Null points for originality but full marks for doability in very little time, thanks to the wonders of the internet (I particularly rate The Quote Garden). Also, sometimes the old ones are the best (I meant writing techniques but this is itself a quote about my topic). So this afternoon I’m looking for quotes about ageing.

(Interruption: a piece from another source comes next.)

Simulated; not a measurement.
{"formula": "Zr3InN", "space_group": "Cmcm", "property": "electron–phonon coupling and superconductivity", "method": {"name": "Harmonic phonons and their coupling to the electrons by linear response in r²SCAN, without spin–orbit coupling, and then the isotropic Eliashberg equations, with an assumed μ* of 0.13, the conventional value (arXiv:cond-mat/9604124), which we take at the phonons' root mean square energy", "program": "dft", "known_error": "In our tests on 39 superconductors it gave 0.3 to 5.5 times the measured transition temperature, and typically 1.3 times, on 20 its λ was typically 1.5 times the value inferred from experiment, and a few metals that hardly superconduct, or don't, got transitions of up to 12 K."}, "notes": ["The mesh of phonons stands for a supercell 12 Å wide. The electrons' smearing of 0.4 eV, with which the phonons were calculated, can hide a weak charge-density wave. For the sums over the Fermi surface, the phonons and their coupling were interpolated onto a much denser mesh.", "A transition temperature of zero means that none was found down to 0.1 K."], "caution": "Some of these results are doubtful; see the notes after them.", "values": {"electron_phonon_coupling_lambda": 0.34, "lambda_by_the_element_that_moves": {"Zr": 0.22, "In": 0.09, "N": 0.03}, "three_lowest_branches_share_of_lambda_percent": 19, "most_strongly_coupled_share_of_the_zone_that_gives_half_of_lambda_percent": 42, "superconducting_temperature_K": 0.0, "superconducting_temperature_at_other_mu_star_K": {"0.10": 0.31, "0.16": 0}, "superconducting_temperature_anisotropic_K": 0.0, "sommerfeld_coefficient_with_phonon_enhancement_mJ_per_K2_per_mol_of_formula_units": 7.3, "states_of_both_spins_at_fermi_level_per_eV_per_atom": 0.46, "plasma_energy_eV": 3.6, "root_mean_square_fermi_speed_1e6_m_per_s": 0.44, "coupling_weighted_logarithmic_mean_phonon_energy_meV": 19, "coupling_weighted_root_mean_square_phonon_energy_meV": 26, "lambda_times_mean_square_phonon_energy_meV2": 230, "phonon_energy_below_which_half_of_lambda_lies_meV": 19, "highest_phonon_energy_meV": 64}, "structure": {"cell": {"a": 3.383, "b": 11.928, "c": 9.188}, "sites": [["Zr", "4c", 0, 0.0367, 0.25], ["Zr", "8f", 0, 0.379, 0.0372], ["In", "4c", 0, 0.7475, 0.25], ["N", "4a", 0, 0, 0]], "relaxed_in": "r²SCAN", "starting_structure": "a calculated one, made by putting other elements into a structure from the Materials Project or the Crystallography Open Database and relaxing it with the learned potential PET-OMat"}, "ground_state": {"method": "r²SCAN", "program": "dft", "energy_above_hull_meV_per_atom": 0, "magnetic_order": "none"}, "notes_on_the_results": {"notes": ["With an eighth of the points on the mesh for the Fermi surface, λ comes out 1% lower. The full mesh's density of states is within 3% of the converged one. The phonons' own mesh wasn't refined. At q = (0, 0, 0.5), q = (0, 1, 0), q = (0.5, 0.5, 0) and q = (0.5, 0.5, 0.5) in the reciprocal axes of the cell that is given, where a distortion would double the primitive cell, the phonons are merely interpolated, so an instability there could be missed.", "The remaining notes are on the crystal's structure and ground state.", "Learned potentials relaxed some other structures of this formula and put them higher, and DFT didn't calculate them, so one may still be lower."]}, "run_times": {"this_property": ["r²SCAN single point, 2 runs (10 atoms): 10 s (81 k-points) and 23 s (576 k-points) on 4 vCPUs (Intel Xeon).", "r²SCAN relaxation (10 atoms, 192 k-points, 5 steps): 13 s on 4 vCPUs (Intel Xeon 6975P-C).", "r²SCAN DFPT electron–phonon coupling with its ground state, Boltzmann resistivity and Eliashberg equations (10 atoms, 270 k-points, 10-point q-mesh, 5,120-point fine k- and q-mesh): 69 min on 60 vCPUs (Intel Xeon).", "Together these used 69 vCPU-hours."]}}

There are an awful lot out there. Here are some of my favourites, not properly attributed unless the website did so for me:

  • Old age is no place for sissies – Bette Davis
  • Growing old is mandatory. Growing up is optional – Chili Davis
  • In youth the days are short and the years are long; in old age the years are short and the days long.  ~Nikita Ivanovich Panin
  • Age does not diminish the extreme disappointment of having a scoop of ice cream fall from the cone.  ~Jim Fiebig

(cc) Spookygonk

  • There is no pleasure worth forgoing just for an extra three years in the geriatric ward.  ~John Mortimer
  • Old age isn’t so bad when you consider the alternative.  ~Maurice Chevalier, New York Times, 9 October 1960
  • The first sign of maturity is the discovery that the volume knob also turns to the left.  ~Jerry M. Wright
  • There is always a lot to be thankful for, if you take the time to look. For example, I’m sitting here thinking how nice it is that wrinkles don’t hurt.  ~ Anon
  • Grow old with me!  The best is yet to be.  ~Robert Browning
  • I advise you to go on living solely to enrage those who are paying your annuities.  It is the only pleasure I have left.  ~Voltaire
  • An archeologist is the best husband any woman can have:  the older she gets, the more interested he is in her.  ~Agatha Christie, news summaries, 9 March 1954
  • Old wood best to burn, old wine to drink, old friends to trust, and old authors to read.  ~Quoted by Francis Bacon, Apothegm

(cc) osmium

  • First you forget names, then you forget faces, then you forget to pull your zipper up, then you forget to pull your zipper down.  ~Leo Rosenberg
  • The years between fifty and seventy are the hardest.  You are always being asked to do more, and you are not yet decrepit enough to turn them down.  ~T.S. Eliot, quoted in Time, 23 October 1950
  • Old age is the most unexpected of all the things that happen to a man.  ~Leon Trotsky (Lev Davidovich Bronstein), Diary in Exile, 1935
  • Anyone who stops learning is old, whether at twenty or eighty.  ~Henry Ford

And of course, my particular favourite, after which this blog is named:

There is a wicked inclination in most people to suppose an old man decayed in his intellects. If a young or middle-aged man, when leaving a company, does not remember where he laid his hat, it is nothing; but if the same inattention is discovered in an old man, people will shrug up their shoulders, and say, “His memory is going.”

Boswell, J (1791) Life of Johnson Vol IV, p.501

When I say they’re my favourites, I don’t mean I necessarily agree with them. In fact, I’d be rather muddle-headed if I did since several of them contradict each other. Rather, I mean that they strike me as pithy and well worded and revealing of everyday societal sense-making about ageing and old age.